And as of Monday morning, when he met with a dozen editors of the Jewish press at the Regency Hotel here, Shamir said he had found willing listeners to his worries about Israelis and Soviet Jews going to live in the United States and the various branches of Judaism going at each other. “Since the last year I have tried to concentrate my efforts on Jewish problems,” he explained.

The premier said he offered to 1,200 “yordim” (Israeli emigrants) he spoke to Sunday in Encino, Calif., the services of the Absorption Ministry to help them find jobs and housing in Israel and cope with personal problems.

“It was a start of a campaign,” he said. “It will not be the only meeting.” He asserted that he hoped yordim could establish ongoing contact with Israeli consulates, which are working with the Jewish Agency.
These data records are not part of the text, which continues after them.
Values estimated by a neural network for possibly hypothetical materials:

crystal & theory & remark & electron barrier [eV] \\
\hline
Sm(0001) contact to HfSe$_{3}$(101) & ML-r2SCAN+rVV10 with HSE06 band edges & this method failed a lab check; 4f levels left out & 0.27 \\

Approximate values from a learned model for real and hypothetical materials

tetragonal CuIr14 [#136], (110) face; ML-r²SCAN; work function 5.2 eV
Pd(111) on NaCl(110) (rock salt structure); ML-r2SCAN+rVV10 with HSE06 band edges; electron barrier 3.1 eV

Several hundred thousand Israelis are thought to live outside Israel. “We would like to get them back — if not the parents, then the children,” Shamir said.
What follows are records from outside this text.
At the ML-r²SCAN with HSE06 band edges level, cadmium selenide (0001) with a Zr$_{2}$Rh overlayer (remark: this method failed a lab check) shows an electron barrier of -0.56 eV.

At the ML-r²SCAN with HSE06 band edges level, VPd2 on ZnSe(001) (remark: this method failed a lab check) shows an electron barrier of 1.22 eV.

At the ML-r²SCAN with HSE06 band edges level, aluminum nitride (000$\bar{1}$) with a NiZn overlayer (remark: this method failed a lab check) shows an electron barrier of 3.15 eV.

According to ML-r²SCAN with HSE06 band edges, SiGe (001) with a Ru$_{2}$Si overlayer (remark: this method failed a lab check) has an electron barrier of 0.78 eV.

At the ML-r²SCAN with HSE06 band edges level, AlGaN$_{2}$ (0001) with a TiNi$_{2}$Ga overlayer (remark: this method failed a lab check) shows an electron barrier of 1.44 eV.

According to ML-r²SCAN with HSE06 band edges, gallium nitride (000$\bar{1}$) with a TaRu overlayer (remark: this method failed a lab check) has an electron barrier of 0.66 eV.

At the ML-r²SCAN with HSE06 band edges level, InGaAs$_{2}$ (001) with a pentatungsten trisilicide overlayer (remark: this method failed a lab check) shows an electron barrier of -0.03 eV.

At the ML-r²SCAN with HSE06 band edges level, α-Ga$_{2}$O$_{3}$ (11$\bar{2}$0) with a niobium monoboride overlayer (remark: this method failed a lab check) shows an electron barrier of 0.29 eV.

At the ML-r²SCAN with HSE06 band edges level, gallium nitride (000$\bar{1}$) with a MgRh overlayer (remark: this method failed a lab check) shows an electron barrier of 1.47 eV.

According to ML-r²SCAN with HSE06 band edges, HfSn on Si(001) (remark: this method failed a lab check) has an electron barrier of 0.29 eV.

At the ML-r²SCAN with HSE06 band edges level, zinc selenide (110) with a titanium digermanide overlayer (remark: this method failed a lab check) shows an electron barrier of 0.83 eV.

At the ML-r²SCAN with HSE06 band edges level, aluminum nitride (000$\bar{1}$) with a La$_{3}$Sn$_{7}$ overlayer (remark: this method failed a lab check) shows an electron barrier of 2.99 eV.

At the ML-r²SCAN with HSE06 band edges level, TiSb2 on α-Ga2O3(11-20) (remark: this method failed a lab check) shows an electron barrier of 0.40 eV.

At the ML-r²SCAN with HSE06 band edges level, β-Ga$_{2}$O$_{3}$ (100) with a Ca$_{5}$Si$_{3}$ overlayer (remark: this method failed a lab check) shows an electron barrier of 0.11 eV.

At the ML-r²SCAN with HSE06 band edges level, SiGe (110) with a Sc$_{5}$Si$_{3}$ overlayer (remark: this method failed a lab check) shows an electron barrier of 0.48 eV.

At the ML-r²SCAN with HSE06 band edges level, germanium (110) with an ErGa$_{2}$ overlayer (remark: this method failed a lab check; 4f levels left out) shows an electron barrier of 0.46 eV.

At the ML-r²SCAN with HSE06 band edges level, Ga on diamond(001) (remark: this method failed a lab check) shows an electron barrier of 4.68 eV.

According to ML-r²SCAN with HSE06 band edges, c-BN (110) with a diplatinum silicide overlayer (remark: this method failed a lab check) has an electron barrier of 2.86 eV.

According to ML-r²SCAN with HSE06 band edges, aluminum nitride (000$\bar{1}$) with a La$_{5}$Si$_{3}$ overlayer (remark: this method failed a lab check) has an electron barrier of 2.76 eV.

At the ML-r²SCAN with HSE06 band edges level, zinc oxide (10$\bar{1}$0) with a RhIn overlayer (remark: this method failed a lab check) shows an electron barrier of 0.08 eV.

According to ML-r²SCAN with HSE06 band edges, germanium (110) with a pentaniobium trisilicide overlayer (remark: this method failed a lab check) has an electron barrier of 0.51 eV.

According to ML-r²SCAN with HSE06 band edges, gallium antimonide (001) with an ErZn$_{12}$ overlayer (remark: this method failed a lab check; 4f levels left out) has an electron barrier of 0.29 eV.

According to ML-r²SCAN with HSE06 band edges, Pt5Ga3 on α-Ga2O3(0001) (remark: this method failed a lab check) has an electron barrier of 1.23 eV.

At the ML-r²SCAN with HSE06 band edges level, β-Ga$_{2}$O$_{3}$ ($\bar{2}$01) with a ScPt overlayer (remark: this method failed a lab check) shows an electron barrier of -0.24 eV.

According to ML-r²SCAN with HSE06 band edges, N-terminated diamond (110) with a HfW$_{2}$ overlayer (remark: this method failed a lab check) has an electron barrier of 2.83 eV.

According to ML-r²SCAN with HSE06 band edges, zinc selenide (001) with a trinickel aluminide overlayer (remark: this method failed a lab check) has an electron barrier of 1.17 eV.

According to ML-r²SCAN with HSE06 band edges, PdIn on Si(001) (remark: this method failed a lab check) has an electron barrier of 0.64 eV.

At the ML-r²SCAN with HSE06 band edges level, AlGaN$_{2}$ (0001) with a Mg$_{2}$Au overlayer (remark: this method failed a lab check) shows an electron barrier of 1.69 eV.

According to ML-r²SCAN with HSE06 band edges, aluminum antimonide (110) with a V$_{3}$B$_{2}$ overlayer (remark: this method failed a lab check) has an electron barrier of 0.81 eV.

According to ML-r²SCAN with HSE06 band edges, diamond (110) with a Ti$_{3}$Au overlayer (remark: this method failed a lab check) has an electron barrier of 4.34 eV.

At the ML-r²SCAN with HSE06 band edges level, O-terminated diamond (001) with a trinickel aluminide overlayer (remark: this method failed a lab check) shows an electron barrier of 3.44 eV.

At the ML-r²SCAN with HSE06 band edges level, InGaAs$_{2}$ (001) with an osmium overlayer (remark: this method failed a lab check) shows an electron barrier of -0.08 eV.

He contended that living outside Israel was most painful for the children, who are uprooted from their native language and culture. Moreover, he claimed that many of the yordim of all ages would have a better lifestyle in Israel, as they’re not doing so well financially in the United States and since the Israeli economy is on the rebound.

He admitted that Israelis, even the leaders, used to feel “a kind of contempt” toward the yordim. “We never spoke directly with them. Now we have determined that it’s useless to ignore them.”

SOVIET REFUGEE STATUS

The Premier also reiterated his and his government’s desire to have the United States stop granting refugee status to Soviet Jewish emigrants. That would mean all emigres would go directly to Israel, as their visas indicate. Shamir made this point publicly in Washington last week, and the Cabinet echoed him on Sunday.
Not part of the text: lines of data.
amorphous Si64Hf14In13Sn9 oxide by ML-r2SCAN (remark: a learned potential made the glass) -> static dielectric constant 7.0
amorphous hafnium-nitrogen-hydrogen (87 at.% Hf, 8 at.% N and 5 at.% H, density 2.235 g/cm³) by ML-r2SCAN (remark: a learned potential made the glass) -> static dielectric constant 17
amorphous Zn82Ge14Sb4 oxide by ML-r2SCAN (remark: a learned potential made the glass) -> static dielectric constant 12
amorphous germanium-arsenic-tellurium (26 at.% Ge, 56 at.% As and 18 at.% Te) by ML-r2SCAN (remark: a learned potential made the glass) -> static dielectric constant 21
amorphous As39Ge16P14Te31 by ML-r2SCAN (remark: a learned potential made the glass) -> static dielectric constant 21
a-Si21.6Hf13.8O51.6N12.9 by ML-r2SCAN (remark: a learned potential made the glass) -> static dielectric constant 9
a-Hf25.5Zn10Al1.5O63.1 by ML-r2SCAN (remark: a learned potential made the glass) -> static dielectric constant 18
a-Zn16.9In14Sn10.3O58.7 by ML-r2SCAN (remark: a learned potential made the glass) -> static dielectric constant 15
amorphous Zn52La31W17 oxide by ML-r2SCAN (remark: a learned potential made the glass) -> static dielectric constant 18
a-Nb16Ti10.5Ba6.2O67.3 by ML-r2SCAN (remark: a learned potential made the glass) -> static dielectric constant 23
amorphous Ge26Sb7Si5Te62 by ML-r2SCAN (remark: a learned potential made the glass) -> static dielectric constant 27
a-Hf13.9Ti12.2Al6.6Sc2.1O65.2 by ML-r2SCAN (remark: a learned potential made the glass) -> static dielectric constant 20
a-Si19.4Sr15K10.6Mg3.4O29.9N21.7 by ML-r2SCAN (remark: a learned potential made the glass) -> static dielectric constant 11
amorphous Ta61Ti17As17Nb5 oxide by ML-r2SCAN (remark: a learned potential made the glass) -> static dielectric constant 18
amorphous Zn69Ga15As9In7 oxide by ML-r2SCAN (remark: a learned potential made the glass) -> static dielectric constant 12
a-In19.7Zn19.3Al4.8O56.1 by ML-r2SCAN (remark: a learned potential made the glass) -> static dielectric constant 14
a-Si30.3Nb2.6O67.1 by ML-r2SCAN (remark: a learned potential made the glass) -> static dielectric constant 4.2
amorphous tantalum-germanium-sulfur (42 at.% Ta, 14 at.% Ge and 44 at.% S) by ML-r2SCAN (remark: a learned potential made the glass) -> static dielectric constant 18
amorphous Ta56As44 oxide by ML-r2SCAN (remark: a learned potential made the glass) -> static dielectric constant 14
a-Hf31.58Y4.41La0.73O48.09N15.19 by ML-r2SCAN (remark: a learned potential made the glass) -> static dielectric constant 22
amorphous indium-germanium-selenium (19 at.% In, 46 at.% Ge and 35 at.% Se) by ML-r2SCAN (remark: a learned potential made the glass) -> static dielectric constant 26
a-Ba34.3Y5.9Si3.2Ti2.3O54.2 by ML-r2SCAN (remark: a learned potential made the glass) -> static dielectric constant 17
a-Nb20.1La9.3Y6.4O44.9N19.3 by ML-r2SCAN (remark: a learned potential made the glass) -> static dielectric constant 25
a-Ti18.7Hf12.7Y8.3O30.1N30.1 by ML-r2SCAN (remark: a learned potential made the glass) -> static dielectric constant 28
a-Hf16.6Ti13.6B3.7O66 by ML-r2SCAN (remark: a learned potential made the glass) -> static dielectric constant 21
a-La23.7Al17.2O54.3N4.7 by ML-r2SCAN (remark: a learned potential made the glass) -> static dielectric constant 19
a-Al14.3Si14.3Zr5.8B4.3O47.1N14.1 by ML-r2SCAN (remark: a learned potential made the glass) -> static dielectric constant 9
barium-carbon amorphous alloy (83 at.% Ba and 17 at.% C, density 2.411 g/cm³) by ML-r2SCAN (remark: a learned potential made the glass) -> static dielectric constant 16
amorphous In65Hf26Sn9 oxide by ML-r2SCAN (remark: a learned potential made the glass) -> static dielectric constant 17
a-B27.3Hf7.5Ta2.6O62.5 by ML-r2SCAN (remark: a learned potential made the glass) -> static dielectric constant 6.7
amorphous Si72Al18Zr10 oxynitride with 60% N by ML-r2SCAN (remark: a learned potential made the glass) -> static dielectric constant 9
a-Zr16.3Sc11.1Ta5.9Mg1.4O65.3 by ML-r2SCAN (remark: a learned potential made the glass) -> static dielectric constant 22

About 80 percent of the most recent emigres have come first to the United States and stayed, he said. To allow this to continue undermines Israeli efforts on their behalf, according to Shamir. He said the Soviet government has “partially accepted” Israel’s ongoing contention that Jews have no ethnic place in the USSR and instead belong in Israel.

Finally, the Premier said he was concerned about “the problem of the Law of Return and, as it is defined in Israel and here, ‘Who is a Jew?'” The law allows all Jews citizenship in Israel; however, certain religious elements have sought to amend the law to define Jewishness religiously. The issue becomes especially volatile when focused on non-Orthodox converts to Judaism.

Shamir recently appointed a ministerial committee, which he chairs, to examine solutions to the issue, and he said he would meet Tuesday with leaders of American Conservative, Orthodox and Reform Judaism and invite them to make suggestions to the committee.

In response to questions, the Premier downplayed the differences between himself and the Reagan Administration on the prospect of an international conference to discuss peace in the Middle East.

He claimed that Administration officials have suggested the conference as only a possibility, and have not applied pressure. “They are very far from being enthusiastic about such a conference,” he said.

He didn’t indicate if his disagreement over the conference with Foreign Minister Shimon Peres could rupture the Labor-Likud government, as he did later Monday to another group of journalists (see February 24 Bulletin).

As for the Lavi, Israel’s fighter plane that the Pentagon wants to discontinue because of cost estimates that exceed Israel’s, Shamir said, “I think we will find another solution together with the American government.”

The editors thanked Shamir for being the first Israeli Premier to hold an exclusive meeting with editors of the American Jewish press.